/emr-serverless-sql-cli

An experimental tool for running SQL on EMR Serverless

Primary LanguagePythonMIT LicenseMIT

EMR Serverless SQL

An experimental tool for running SQL on EMR Serverless.

Written primarily to scratch an itch, this tool is not recommended for production use-cases.

Installing

Install and update using pip:

pip install -U emr-serverless-sql-cli

Running

emrss assumes you have a pre-existing EMR Serverless application, IAM job role, and S3 bucket where artifacts will be stored.

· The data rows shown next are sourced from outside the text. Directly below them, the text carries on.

Formula	Space group	System	Method	Remark	Result
orthorhombic La$_{4}$GeS$_{8}$	Pnma	temp. 300 K	ML-DFT (r2SCAN)	-	κ$_{L}$ (isotopically pure) 1.62 W m⁻¹ K⁻¹
tetragonal Ba$_{3}$InSe$_{4}$Br	I4/mcm	Ga substitutional on In (Ga$_\text{In}$)	ML-r²SCAN+rVV10 with HSE06 band edges	further charges may be stable	ε(1+/0) − E$_{v}$ 0.19 eV
melt-quenched amorphous Zr–Ta–O (28 at.% Zr, 4.6 at.% Ta and 67.4 at.% O)	-	-	ML-r²SCAN+rVV10	a learned potential made the glass	E-modulus 134 GPa
MgZn3H12Ru2	P21/c	-	ML-DFT (r2SCAN)	-	incompressibility 51.4 GPa
monoclinic Rb$_{2}$Ge$_{3}$Br$_{8}$	C2/m	vacancy on the Rb sublattice (V$_\text{Rb}$)	ML-hybrid DFT (HSE06)	further charges may be stable	ε(0/1-) − E$_{v}$ 0.62 eV
SrMg(100) deposited on AlGaN$_{2}$(010) [wurtzite (10-10)]	-	-	ML-r²SCAN+rVV10 with HSE06 band edges	this method failed a lab check	n-SBH 1.97 eV
rhombohedral Cd$_{5}$Te$_{4}$Se	R3m	-	ML-r²SCAN+rVV10	-	average lattice thermal conductivity κ$_{L}$ at 300 K without isotope scattering (Boltzmann transport equation, r2SCAN) 3.3 W m⁻¹ K⁻¹
monoclinic LiBi(HfO$_{3}$)$_{2}$	C2/c	-	ML-hybrid DFT (HSE06)	-	predicted band gap 4.39 eV
KAlO2	Ibam	-	ML-DD-RSH-CAM with spin-orbit coupling	-	predicted band gap 8.24 eV
In0.0625Al0.9375As0.0625P0.9375/Al0.1875Ga0.8125P on GaAs(001)	-	-	ML-HSE06+SOC	this method failed a lab check	conduction band lineup (Al$_{0.1875}$Ga$_{0.8125}$P measured from In$_{0.0625}$Al$_{0.9375}$As$_{0.0625}$P$_{0.9375}$) 0.22 eV
PbZrO$_{3}$/BiInO$_{3}$ heterojunction, coherently strained to (001)-oriented BaZr$_{0.75}$Sn$_{0.25}$O$_{3}$	-	-	an ML model of a dielectric-dependent hybrid+SOC	this method failed a lab check	conduction band lineup (BiInO$_{3}$ measured from PbZrO$_{3}$) -0.12 eV
Pb(111) on Hf-ended SrHfO3(010) (orthorhombic perovskite structure)	-	-	ML-r²SCAN+rVV10 with HSE06 band edges	-	n-SBH 2.46 eV
rhombohedral Rh$_{2}$Sb$_{3}$	R$\bar{3}$c	-	ML-DFT (r2SCAN)	-	predicted band gap 0.00 eV
TaP4O12	C2/c	at 300 K	ML-DFT (r2SCAN)	-	κ$_{L}$ (isotopically pure) 1.62 W m⁻¹ K⁻¹
Ba$_{0.5}$Ca$_{0.5}$SnO$_{3}$/K$_{0.5}$Ag$_{0.5}$SbO$_{3}$ heterojunction, coherently strained to (001)-oriented K$_{0.5}$Ag$_{0.5}$SbO$_{3}$	-	-	an ML model of a dielectric-dependent hybrid+SOC	this method failed a lab check	conduction band lineup (K$_{0.5}$Ag$_{0.5}$SbO$_{3}$ measured from Ba$_{0.5}$Ca$_{0.5}$SnO$_{3}$) -2.23 eV
rhombohedral Sr$_{3}$Ca$_{5}$	R$\bar{3}$m	-	ML-DFT (r2SCAN)	-	formation energy per atom 0.04 eV per atom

Within ML-r2SCAN+rVV10, V2AgH4N5O9 in P4/mmm, No. 123 is found to have an effective mass of holes of 2.63 m_e. Within ML-r2SCAN+U, NaNiGaF6 in P-31c, No. 163 is found to have an effective mass of holes of 36 m_e.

Q: What does ML-r2SCAN with HSE06 band edges give for a film of Zr2Ag on AlN(10-10) (remark: this method failed a lab check)?
A: The n-type Schottky barrier height is 2.4 eV.

Q: What does ML-r2SCAN with HSE06 band edges give for a film of MoN on Si(111) (remark: this method failed a lab check)?
A: The n-type Schottky barrier height is 0.4 eV.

Surrogate-model predictions

ML-r2SCAN run on interface between Ir3Zr and amorphous ZrO2 (remark: a learned potential made the glass) finished: unrelaxed work of separation = 3.1 J/m²
ML-r2SCAN run on BeSnHg3Ge2S10 (Cc, no. 9) finished: shear modulus = 19 GPa
ML-r2SCAN run on KRaPO4 (Pcca, no. 54) (remark: without LO-TO splitting) finished: highest zone-center phonon = 1073 cm⁻¹
ML-r²SCAN+rVV10 run on Sr2CdInBi4 (I-4m2, no. 119), Cd/In site exchange, charge: 0 finished: energy to exchange two nearby atoms = 0.1 eV
ML-r2SCAN run on CrB/diamond(100) interface finished: interface energy = 4.7 J/m²
an ML model of a dielectric-dependent hybrid + SOC run on Sr0.5Ca0.5SnO3/PbZr0.75Sn0.25O3 interface (substrate: La0.5Y0.5Ga0.5Sc0.5O3(001)) (remark: this method failed a lab check) finished: electron barrier from the first layer into the second = -0.3 eV
ML-r2SCAN run on Bi2Se2Te (P63/mmc), (0001) surface finished: ionization energy = 5.9 eV
ML-HSE06 run on BaCuF4 (I4/mcm, no. 140) finished: static dielectric constant = 8
ML-r2SCAN run on MgScGaTiO6 (R3, no. 146) finished: electron effective mass = 6 electron masses
ML-r²SCAN+rVV10 run on MgSc6InGa5 (I4/mmm, no. 139) finished: bulk modulus = 79 GPa
ML-r2SCAN run on HfVN2 (P-31m, no. 162) finished: mean linear thermal expansion at 300 K = 6 ppm/K
ML-r²SCAN+rVV10 run on Pmmn Ag3Sn(100) on Fm-3m TaN(100) (remark: this method failed a lab check) finished: work of separation = 1.5 J/m²
ML-r²SCAN+rVV10 run on FrTmS2 (R-3m), at 300 K finished: isotopically pure lattice thermal conductivity = 4 W/(m K)
an ML model of a learned potential run on amorphous As13Ge18Se69 finished: density = 4.0 g/cm³
ML-r²SCAN+rVV10 with HSE06 band edges run on TiAl(101) on cubic ZnS(110) (remark: this method failed a lab check) finished: electron barrier = 0.9 eV
ML-r2SCAN run on VIrGe (F-43m), (100) surface finished: surface energy = 2.7 J/m²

# A fitted model's guesses

Within ML-DFT-r2SCAN, TiAl4TcNi3W2 (P4_2/mmc) is found to have a Drude plasma frequency of 3.0 eV.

Estimates, from a fitted model

Columns: ML-estimated mean atomic volume [Å³ per atom]; ML-estimated hardness [HV]; ML-estimated melting point [K]; ML-estimated thermal conductivity [W/(cm K)]
Mo4 O9 = 11.61 1054 1630 0.127
Lu6 O12 Te1 = 12.84 1108 2493 0.0281
KGdTe2O6 = 16.99 325 1256 0.0123
I1 K1 Ni1 O6 = 14.44 349 955 0.0372
CsFeO2 = 18.61 256 1533 0.0313
Ag1 Ni1 O4 P1 = 11.27 458 1256 0.0177
tetragonal N3 Si2 [P4/mbm] = 10.14 3265 2227 0.80
K2Co3H10Se3O18 = 11.33 204 726 0.0151
SrCdSn = 29.1 176 1212 0.0166
Ho$_2$Ti$_{1.94}$Sn$_{0.06}$O$_7$ = 11.69 1193 2133 0.0195
SrHgSnSe4 [Ama2] = 29.0 158 1080 0.0051
Ca1 H2 K2 O9 Se2 = 14.17 183 921 0.0128
Zr4Ag2O = 18.05 597 1726 0.0285
B2 Ga1 In1 S6 = 19.84 354 1068 0.0177
Mg2BBr0.02I0.98N2 = 17.94 406 1431 0.0396
Ba1 Mo1 O8 S1 Zn1 = 14.01 419 1204 0.0180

You can run simple commands by providing a query string.

emrss \
    --application-id $APPLICATION_ID \
    --job-role-arn $JOB_ROLE_ARN \
    --s3-bucket $S3_BUCKET \
    "show tables"

Or you can also provide a SQL file using the -f parameter.

emrss \
    --application-id $APPLICATION_ID \
    --job-role-arn $JOB_ROLE_ARN \
    --s3-bucket $S3_BUCKET \
    -f script.sql

And just for fun, you can also run a PySpark notebook through. 😮

emrss \
    --application-id $APPLICATION_ID \
    --job-role-arn $JOB_ROLE_ARN \
    --s3-bucket $S3_BUCKET \
    -f notebook.ipynb

If you don't have a default region set in your config or environment, you can use the --region parameter:

emrss \
    --application-id $APPLICATION_ID \
    --job-role-arn $JOB_ROLE_ARN \
    --s3-bucket $S3_BUCKET \
    --region $REGION \
    "show tables"